The "ON COLUMNS" clause allows you to specify a list of columns for which to collect statistics. If you specify a group of columns, the number of distinct values for the group are collected. Statistics for columns that you do not list are cleared. You can use this clause in the "on-cols-clause" and the "on-dist-cols-clause".

Note: Collecting distribution statistics for a group of columns is not currently supported.

Note: If automatic runstats is enabled and column group statistics have been collected using the RUNSTATS command, the automatic runstats override the statistics, and the column group statistics are discarded.

The AUTO_RUNSTATS database configuration setting indicates whether automatic runstats is enabled:

Automatic runstats (AUTO_RUNSTATS)=ON

If it is set to "ON", then automatic runstats is enabled.

AUTO_RUNSTATS uses the "with distribution and sampled detailed indexes all" RUNSTATS option by default.

You can use statistic profiling to override the default RUNSTATS options. You should add any column group statistics you want to collect to this profile to avoid automatic runstats overriding them.

"Statistics Profiling" provides details about statistics profiling.

For database partitioning feature (DPF) environments, automatic runstats always collect statistics on the catalog partition. If the table does not exist on the catalog node, the first partition in the nodegroup that the table resides within is used.

Column group statistics are collected using the "ON COLUMNS" option of the RUNSTATS command. For example, using the SHOW_LISTINGS table to collect the column group statistics on SHOW_LISTINGS.SHOW_ID, SHOW_LISTINGS.CHANNEL_ID and SHOW_LISTINGS.STATION_ID, issue the following RUNSTATS command:

RUNSTATS ON TABLE schema_name.SHOW_LISTINGS ON COLUMNS ((SHOW_ID, CHANNEL_ID, 
	STATION_ID))

To collect column statistics only on the DAY column and column group statistics for columns SHOW_ID, CHANNEL_ID, STATION_ID and TIME, issue the following RUNSTATS command:

RUNSTATS ON TABLE schema_name.SHOW_LISTINGS ON COLUMNS ((SHOW_ID, CHANNEL_ID, 
	STATION_ID, TIME), DAY)

Note: Column statistics are collected on all columns listed within a column group. In the above command, column statistics are also collected on each of the columns (SHOW_ID, CHANNEL_ID, STATION_ID, and TIME).

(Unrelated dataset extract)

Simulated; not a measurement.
{"material": "R-3c Ti₂O₃(01-12) on Pmc2₁ AlInN₂(010) [wurtzite (10-10)]", "family": "metals on semiconductors and insulators", "design": {"substrate": "AlInN2", "film": "Ti2O3", "fit": 1}, "method": "One abrupt interface between two stoichiometric slabs in vacuum, at 0 K, with the film strained to the substrate. Indices are on the axes of each space group's standard setting. Each crystal was relaxed beforehand in r²SCAN+rVV10 in VASP. The learned potential PET-MAD ranked its faces and endings, and with D3 chose the arrangement, and but for magnetic metals and some other magnets set the film's thinning and inner displacements and each slab's far face, which DFT holds as they are. r²SCAN+rVV10 in our DFT code (PAW, 480 eV, dipole correction) relaxed up to 6 Å on each side of the interface, and the same atoms of each slab alone, for up to three pairs of endings. The values are those of the pair with the highest work of separation less the cost of its two cuts, which is the potential's less what the bare slabs gain in DFT. Band edges are those of the unstrained bulk crystals in HSE06, plus any spin–orbit shift from r²SCAN in VASP, lined up by the atoms' potentials in each slab's middle, and followed to the interface along any field there.", "check_against_measurements": {"summary": "The barriers were compared with published measurements on 249 pairs, whatever face was measured and with a pair's two barriers related by its measured gap, and were 0.45 eV off for electrons and 0.53 for holes (root mean square), with the largest misses on wide gaps. Their differences between two substrates under one metal beat predicting none, though for electrons only narrowly without the gaps of over 5 eV, but those between two metals on one substrate didn't: they were 0.44 eV off against 0.38, though 70% of those measured at 0.2 eV or more had the right sign. 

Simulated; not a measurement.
{"property": "XPS core-level shifts at a defect", "host": "rutile SnO₂", "formula": "SnO2", "space_group": "P4_2/mnm", "defect": "Ga on a site of Sn next to Ta on a site of Sn", "symbol": "Ga_Sn–Ta_Sn(0)", "charge": 0, "series": ["Core-level shifts of Ta in rutile SnO₂", "Core-level shifts of Ga in rutile SnO₂", "Core-level shifts of the host's atoms around a guest on a site of Sn next to Ta on a site of Sn in rutile SnO₂"], "method": "Every value is calculated by DFT, and not measured, in the plane-wave PAW program VASP 6.6.1. The cell has 120 sites, on a lattice from r²SCAN in our DFT code, with one mean-value k-point, a cutoff of 410 eV, a finer grid for the density than usual and the PAW files Ga_d_GW, O, Sn_d and Ta_pv. The start is the lowest state of this charge in an earlier search of many sites, shapes and spins, in r²SCAN and HSE06. Its relaxation is in the meta-GGA r²SCAN, as a closed shell. That state's bonds, charges and core levels are used to choose at most three atoms, within 5.5 Å of the defect. On that structure, r²SCAN, the screened hybrid HSE06 and the GGA PBEsol give each one's binding energy as the difference of two total energies (ΔSCF), without and with a whole core hole. Its electron leaves the cell, the valence electrons relax, and the atoms and the other core electrons are held. The hole has no spin, and there is no spin–orbit coupling. Such an energy holds a constant of the PAW file, so only its shift is given, from a reference in the same supercell. Our own code aligns each cell with the perfect one by its far atoms' core levels, and takes out the potential of a charged defect's images, as Kumagai and Oba's point charges (Phys. Rev. B 89, 195205) in the crystal's calculated static permittivity. Bader charges are from critic2. The warm-ups start from neutral atoms' density, which in a charged cell draws a harmless warning from VASP's mixer (BRMIX).", "definitions": "A positive shift is to a higher binding energy. It's that between two peaks of one sample, with one Fermi level, in the limit of few defects. A defect that moves the Fermi level also moves all the peaks together, which isn't counted. A charged defect's own potential is counted, with no screening by free carriers or by a nearby defect of the other sign. The initial-state part is from the Kohn–Sham core level in the ground state, and the screening part is the rest, which is negative where the electrons screen the hole better than at the reference. The final state is the one that an SCF with a closed shell reached, and there are no satellites, widths or intensities. Few atoms lie beside a dilute defect, so a shift doesn't show that its peak could be seen. A small v is a vacancy.", "lab_check": "This method missed its lab check, whose mark was a mean miss of 25%. On 36 shifts of a host's atom with one or two known bonds changed, r²SCAN's mean miss was 0.63 eV, or 56% of the measured shifts' mean size (59% in HSE06 and 52% in PBEsol). Of the 34 that were measured at 0.3 eV or more, it gave 33 the right sign and 1 almost no shift, but it gave the smaller shift of Si–H in silicon the wrong sign. All are lines of O, C, Si, Ge or As, so no metal's line was checked, and none was measured at a lone defect in a bulk crystal. They are of the same bond at a surface, at an interface or in a film, where its strain, screening and charge differ. Our shift was too large in 13 of the 14 where our defect was charged (mostly O–H), and too small in 15 of the 22 where it was neutral. On 6 shifts between two forms of a guest, mostly in heavily doped or implanted samples, r²SCAN's mean miss was 2.55 eV (89%), with every sign right. Most of that miss is from two shifts in SiO₂ between forms of opposite charge, which it made about 2.5 times too large.", "known_error": "In our tests in r²SCAN, a cell about twice as large moved 35 shifts at 16 charged defects by a mean 0.02 eV (1.5% of their mean size) and at most 0.08, and 12 shifts at 6 neutral ones by a mean 0.04 eV (6%) and at most 0.15, at a deep defect in silicon. A cutoff of 600 eV with harder PAW files for the light elements moved 20 shifts by a mean 0.01 eV (0.7%). Like atoms' core levels in the perfect cells differ by up to 0.04 eV, and mostly by under 0.01, so a shift of under 0.1 eV means little. Searching 61 defects again, with three times the random moves, found a lower state at 7 of their 183 stable charges (4%).", "notes": ["In our test on one pair of gas molecules, the frozen core of this PAW file for Ta made the Ta 4f shift 16% larger than all-electron ΔSCF's in PySCF."], "lines": [{"line": "Ta 4f", "atom": "Ta1", "which": "the defect's own Ta", "neighbours_in_r²SCAN": "6 O at 1.93 to 2.06 Å", "Bader_charge_in_r²SCAN_e": 2.98, "against": "the line of Ta_Sn(+1) in the same crystal", "shift_eV": {"r²SCAN": -0.55, "HSE06": -0.57, "PBEsol": -0.52}, "agreement_between_methods": "The three methods agree on the sign. They span 0.05 eV, or 9% of their mean size.", "parts_in_r²SCAN_eV": {"initial_state": -0.58, "screening": 0.03}, "alignment_and_images_included_in_r²SCAN_eV": -0.41, "reference_sites_in_r²SCAN": [{"neighbours": "6 O at 2.00 to 2.01 Å", "Bader_charge_e": 3.0}]}, {"line": "Ga 2p", "atom": "Ga2", "which": "the defect's own Ga", "neighbours_in_r²SCAN": "6 O at 1.97 to 2.16 Å", "Bader_charge_in_r²SCAN_e": 2.01, "against": "the line of Ga_Sn(-1) in the same crystal", "shift_eV": {"r²SCAN": 0.74, "HSE06": 0.75, "PBEsol": 0.7}, "agreement_between_methods": "The three methods agree on the sign. They span 0.05 eV, or 7% of their mean size.", "parts_in_r²SCAN_eV": {"initial_state": 0.78, "screening": -0.04}, "alignment_and_images_included_in_r²SCAN_eV": 0.23, "reference_sites_in_r²SCAN": [{"neighbours": "6 O at 2.01 Å", "Bader_charge_e": 2.02}]}, {"line": "O 1s", "atom": "O4", "which": "the O whose bonds the defect changes most, or one of several such, which is on or near a site of its own, 1.9 Å from the nearest part of the defect", "neighbours_in_r²SCAN": "1 Ta at 1.93 Å, 1 Sn at 2.08 Å and 1 Ga at 2.16 Å", "Bader_charge_in_r²SCAN_e": -1.24, "against": "the line of O in the perfect crystal", "shift_eV": {"r²SCAN": -0.03, "HSE06": -0.02, "PBEsol": -0.02}, "agreement_between_methods": "The three methods agree that it's within 0.1 eV of zero. They span 0.01 eV.", "parts_in_r²SCAN_eV": {"initial_state": 0.14, "screening": -0.17}, "alignment_and_images_included_in_r²SCAN_eV": -0.19, "reference_sites_in_r²SCAN": [{"neighbours": "3 Sn at 2.06 to 2.07 Å", "Bader_charge_e": -1.29}]}], "structure_in_r²SCAN": {"shape": "One Ta lies on a 6-fold site of Sn, with 6 O at 1.93 to 2.06 Å. One Ga lies on a 6-fold site of Sn, with 6 O at 1.97 to 2.16 Å. Those two atoms are 3.17 Å apart.", "largest_force_eV_per_Å": 0.03, "triplet_above_the_closed_shell_at_this_structure_and_k_point_eV": 2.66, "nearest_and_most_shifted_atoms": {"columns": "atom, x, y and z (Å from the defect's middle), Bader charge (e), and initial-state shift (eV; Ga 2p, O 1s, Sn 3d and Ta 4f) from its own site in the perfect crystal, or for one of the defect's own atoms from its reference", "rows": ["Ta1 0.000 0.000 1.586 +2.98 -0.58", "Ga2 0.000 0.001 -1.586 +2.01 +0.78", "O3 0.911 -0.913 0.145 -1.24 +0.14", "O4 -0.910 0.912 0.144 -1.24 +0.14", "O5 -0.908 0.912 -3.078 -1.29 -0.35", "O6 0.910 -0.912 -3.078 -1.29 -0.35", "O7 1.397 1.399 -1.494 -1.27 -0.20", "O8 -1.397 -1.399 -1.494 -1.27 -0.20", "O9 1.421 1.418 1.689 -1.28 +0.25", "O10 -1.421 -1.418 1.689 -1.28 +0.25", "O11 -0.902 0.906 3.205 -1.29 +0.08", "O12 0.902 -0.906 3.206 -1.29 +0.08", "Sn13 0.000 0.000 -4.684 +2.58 -0.13", "Sn14 0.000 0.000 4.873 +2.58 +0.15", "O15 -3.305 1.462 -1.503 -1.29 -0.04", "O16 3.305 -1.462 -1.503 -1.29 -0.04"]}, "references": {"Ga_Sn(-1)": "One Ga lies on a 6-fold site of Sn, with 6 O at 2.01 Å.", "Ta_Sn(+1)": "One Ta lies on a 6-fold site of Sn, with 6 O at 2.00 to 2.01 Å."}, "primitive_cell_Å": ["0.0000 0.0000 3.2007", "4.7596 0.0000 0.0000", "0.0000 4.7596 0.0000"], "supercell_matrix": [[-2, 2, -1], [2, -1, -2], [-2, -2, 1]], "nearest_image_Å": 12.4}, "run_times": ["r²SCAN relaxation in VASP, with core levels and a triplet's single point, 3 runs (120 atoms): 384 to 952 s each on 16 vCPUs (AMD EPYC).", "r²SCAN relaxation of the perfect cell in VASP, with core levels (120 atoms): 289 s on 16 vCPUs (AMD EPYC).", "r²SCAN single point in VASP, and its Bader charges in critic2, 4 runs (120 atoms): 228 to 354 s each on 16 vCPUs (AMD EPYC, Intel Xeon).", "r²SCAN single points without a core hole and with each, in VASP, from a semilocal warm-up, 4 runs (120 atoms): 395 to 1,445 s each on 16 vCPUs (AMD EPYC, Intel Xeon).", "r²SCAN single point without a core hole, in VASP, from a semilocal warm-up (120 atoms): 177 s on 16 vCPUs (AMD EPYC).", "HSE06 single point without a core hole, in VASP, from a semilocal warm-up, 4 runs (120 atoms): 809 to 1,054 s each on 16 vCPUs (AMD EPYC).", "HSE06 single point with a core hole, in VASP, from a semilocal warm-up, 6 runs (120 atoms): 551 to 1,063 s each on 16 vCPUs (AMD EPYC, Intel Xeon).", "PBEsol single points without a core hole and with each, in VASP, from a semilocal warm-up, 4 runs (120 atoms): 224 to 769 s each on 16 vCPUs (AMD EPYC, Intel Xeon).", "PBEsol single point without a core hole, in VASP, from a semilocal warm-up (120 atoms): 115 s on 16 vCPUs (AMD EPYC)."]}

To gather statistics on all columns and column group statistics on SHOW_ID, CHANNEL_ID, STATION_ID, and TIME, issue the following RUNSTATS command:

RUNSTATS ON TABLE schema_name.SHOW_LISTINGS ON ALL COLUMNS AND COLUMNS 
	((SHOW_ID, CHANNEL_ID, STATION_ID, TIME))

To gather multiple multi-column statistics, you can provide a set of groups. The following RUNSTATS command gathers multi-column statistics on the groups (SHOW_ID, CHANNEL_ID, and STATION_ID) and (SHOW_ID, CHANNEL_ID, STATION_ID, and TIME); as well as collecting column statistics on the DAY column:

RUNSTATS ON TABLE schema_name.SHOW_LISTINGS ON COLUMNS ((SHOW_ID, 
	CHANNEL_ID, STATION_ID), (SHOW_ID, CHANNEL_ID, STATION_ID, TIME), DAY)

Note: Unlike index statistics, where multiple multi-column statistics are collected for the first two leading columns, the first three leading columns, and the first four leading columns of the index key, a single column group cardinality statistic is collected for each group of columns specified.


Identify when to collect column group statistics

Determining when to collect column group statistics and which column group statistics to collect can be a daunting task. This section identifies ways for you to detect when column group statistics are required.

The examples in this section use the SAMPLE database, which can be created by executing "db2sampl", and uses db2level:

Informational tokens are "DB2 v8.1.1.120", "s060801", "U808888", and FixPak "13".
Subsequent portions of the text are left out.